Rutherford traded James Neal (61 points in 59 games last season) and didn't re-sign Jussi Jokinen (57 points in 81 games last season), but his acquisitions of Blake Comeau, Patric Hornqvist, David Perron, Nick Spaling, Steve Downie, Daniel Winnik and Maxim Lapierre made the Penguins deeper up front despite not having the potential for Neal's 30 goals and Jokinen's 60 points.
The new acquisitions accounted for 170 points (78 goals and 92 assists). Hornqvist, Comeau, Perron and Downie have accounted for 132 points, 14 more than Neal and Jokinen combined for last season, but the Penguins were able to spread that scoring across three lines.

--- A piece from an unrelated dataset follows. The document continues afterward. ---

Calculated properties

According to PBE0-D3(BJ), the gas-phase reaction HfBr2 → HfBr + Br has a Hf-Br internuclear distance to the outgoing ligand in the undissociated reactant of 2.460 angstrom, a total Wiberg-Mayer bond index to the leaving ligand of 1.04, a reciprocal of the compliance constant of the bond that breaks of 204 N/m, a Bader charge of the leaving ligand in the reactant of -0.66 e and a vertical bond dissociation energy, electronic energy only of 476 kJ/mol.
First-principles data

At the r2SCAN level, Rh₃AsP (I2₁2₁2₁) shows an average bond length from As to its 7 closest atoms of 2.483 Å.
According to PBEsol, MgZn₂SbAs (C2/m) has an average bond length from As to its 7 closest atoms of 2.708 Å and an average bond length from Sb to its 7 closest atoms of 2.787 Å.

Hornqvist's 25 goals likely would have been higher if he didn't miss 18 games with injuries. Comeau's 16 goals could have been higher if he didn't miss 20 games.
In addition, Perron, who had 12 goals in 43 games, would have been on pace for more than 20 goals if he played in Pittsburgh and with Crosby from the start of the season.
Downie brought an edge to the lineup, as evidenced by his League-high 238 penalty minutes, but also had 14 goals and 28 points mostly playing in a third-line role with Spaling and Brandon Sutter.
Spaling was acquired with Hornqvist in a trade for Neal at the draft last June. He doesn't do anything flashy, but he does a lot of things well. Spaling is a third-line wing who finished with 27 points in 82 games.
5. Penalty kill
The Penguins dealt with discipline issues all season, losing their composure in some games while being the most penalized team in the NHL. It didn't affect their bottom line as much as it could have because they have one of the best penalty kills in the League.
Pittsburgh had the best PK in the Eastern Conference at 84.8 percent despite being shorthanded 277 times. Only the Detroit Red Wings, Columbus Blue Jackets and Winnipeg Jets were shorthanded more than the Penguins, who led the NHL with 18 misconducts and four game misconducts.
Sutter was tied for second in the NHL with four of Pittsburgh's six shorthanded goals. They have spread out the PK duties; 10 current roster players are averaging at least 1:50 of shorthanded ice time per game.